- WORK INSTRUCTIONS:
Using the passage on Hollywood feature films and stars below, please mark each statement yes if it agrees with the passage or no if it does not, and quote the deciding words exactly.
1. The feature films offered by the Hollywood companies were generally about two hours long.
2. Carl Laemmle lured Florence Lawrence away from Biograph in 1909.
3. James O'Neill starred in The Prisoner of Zenda.

- SUPPLIED PASSAGE:
The centrepiece of the product offered by the Hollywood companies was the feature film, generally about ninety minutes long. Ten-minute newsreels or animated subjects might provide a complement, but it was the feature that sold the show. Ironically, inspiration for this had come from Europe. Through the 1910s foreign features repeatedly demonstrated that longer films could draw sizeable audiences. The then independents imported epics from European film-makers who did not care to book through the Trust. The success of prestigious Italian productions such as Dante's Inferno (1911) not only proved there existed a market for longer fare, but helped to give the new medium much-needed respectability in the eyes of the traditional middle class.
Hollywood centred its promotional efforts on the star system. Publicists had to acquire the art of manipulating the new techniques of mass advertising and mass communication to create something special in the minds of the growing middle-class public. Stars provided an effective means of differentiating feature films, making each individual title an unrnissable attraction. In 1909, for example, Carl Laemmle lured Florence Lawrence from Biograph, and named her his 'IMP Girl' - the letters representing his Independent Motion Picture Company (later Universal). Laernmle then sent his star on tour and planted story after story in the newspapers, including one falsely reporting her death.
Others plucked their stars from the legitimate stage. Adolph Zukor's pioneering company Famous Players (later Paramount), whose slogan was 'Famous Players in Famous Plays', achieved early successes with The Count of Monte Cristo (1913) starring James O'Neill, The Prisoner of Zenda (1913) starring James Hackett, Queen Elizabeth (1912) starring Sarah Bernhardt, and Tess of the D'Urbervilles starring Minnie Maddern Fiske.

- SUPPLIED ENTRIES:
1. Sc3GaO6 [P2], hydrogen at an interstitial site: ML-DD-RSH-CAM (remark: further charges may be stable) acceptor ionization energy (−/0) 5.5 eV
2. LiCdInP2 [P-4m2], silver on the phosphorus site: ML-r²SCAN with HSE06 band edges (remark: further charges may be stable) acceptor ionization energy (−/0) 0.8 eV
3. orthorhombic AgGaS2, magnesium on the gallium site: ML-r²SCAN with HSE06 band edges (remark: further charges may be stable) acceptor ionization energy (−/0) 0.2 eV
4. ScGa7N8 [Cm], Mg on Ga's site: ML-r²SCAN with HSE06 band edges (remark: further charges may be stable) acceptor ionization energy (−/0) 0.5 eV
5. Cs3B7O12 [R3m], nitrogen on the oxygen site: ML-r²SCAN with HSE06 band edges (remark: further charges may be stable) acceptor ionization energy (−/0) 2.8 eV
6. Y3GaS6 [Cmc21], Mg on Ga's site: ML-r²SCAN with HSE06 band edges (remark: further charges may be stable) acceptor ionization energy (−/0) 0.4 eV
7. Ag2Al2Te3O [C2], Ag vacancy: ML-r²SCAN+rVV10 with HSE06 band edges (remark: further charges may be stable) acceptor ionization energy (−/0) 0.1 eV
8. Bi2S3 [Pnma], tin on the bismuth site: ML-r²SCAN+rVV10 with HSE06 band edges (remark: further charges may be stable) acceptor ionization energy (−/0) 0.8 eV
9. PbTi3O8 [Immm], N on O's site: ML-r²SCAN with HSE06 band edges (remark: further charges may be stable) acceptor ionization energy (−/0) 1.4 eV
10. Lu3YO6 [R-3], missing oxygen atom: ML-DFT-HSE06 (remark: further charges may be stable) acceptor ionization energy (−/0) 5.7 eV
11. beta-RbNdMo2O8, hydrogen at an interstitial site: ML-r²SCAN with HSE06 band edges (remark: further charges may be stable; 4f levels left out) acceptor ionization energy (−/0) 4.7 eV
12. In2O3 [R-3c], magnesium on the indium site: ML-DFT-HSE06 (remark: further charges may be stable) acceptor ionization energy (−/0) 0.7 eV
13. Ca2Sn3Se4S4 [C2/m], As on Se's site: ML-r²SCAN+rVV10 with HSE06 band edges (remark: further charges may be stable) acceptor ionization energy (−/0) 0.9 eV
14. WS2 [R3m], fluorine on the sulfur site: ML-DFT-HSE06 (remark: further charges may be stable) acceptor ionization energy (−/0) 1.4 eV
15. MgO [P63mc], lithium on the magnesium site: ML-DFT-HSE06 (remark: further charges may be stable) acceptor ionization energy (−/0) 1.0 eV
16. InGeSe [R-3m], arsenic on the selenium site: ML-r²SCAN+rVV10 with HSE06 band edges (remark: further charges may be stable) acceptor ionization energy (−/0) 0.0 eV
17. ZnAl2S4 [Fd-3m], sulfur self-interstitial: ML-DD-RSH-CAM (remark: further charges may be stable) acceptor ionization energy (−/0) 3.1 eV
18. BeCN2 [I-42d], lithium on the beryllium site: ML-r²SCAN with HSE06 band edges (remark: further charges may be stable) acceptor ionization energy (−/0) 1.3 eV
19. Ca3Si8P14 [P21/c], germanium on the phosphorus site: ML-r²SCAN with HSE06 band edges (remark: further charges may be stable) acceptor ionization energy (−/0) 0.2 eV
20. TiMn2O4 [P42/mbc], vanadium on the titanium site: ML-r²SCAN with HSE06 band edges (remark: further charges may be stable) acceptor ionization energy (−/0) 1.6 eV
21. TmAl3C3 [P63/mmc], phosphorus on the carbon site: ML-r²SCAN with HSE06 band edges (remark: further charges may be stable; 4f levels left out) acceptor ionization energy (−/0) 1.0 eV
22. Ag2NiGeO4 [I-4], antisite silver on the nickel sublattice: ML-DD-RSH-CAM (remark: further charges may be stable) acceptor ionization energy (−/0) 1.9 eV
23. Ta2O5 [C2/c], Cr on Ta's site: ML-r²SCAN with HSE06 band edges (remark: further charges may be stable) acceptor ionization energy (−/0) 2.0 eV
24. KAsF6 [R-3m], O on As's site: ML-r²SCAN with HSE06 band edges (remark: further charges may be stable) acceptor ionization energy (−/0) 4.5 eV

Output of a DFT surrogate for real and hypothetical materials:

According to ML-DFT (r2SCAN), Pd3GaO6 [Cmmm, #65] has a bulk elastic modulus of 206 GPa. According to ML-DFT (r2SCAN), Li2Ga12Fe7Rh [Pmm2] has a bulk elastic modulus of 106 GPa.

- TASK OUTPUT:
1. No: "generally about ninety minutes long"
2. Yes: "In 1909, for example, Carl Laemmle lured Florence Lawrence from Biograph"
3. No: "The Prisoner of Zenda (1913) starring James Hackett"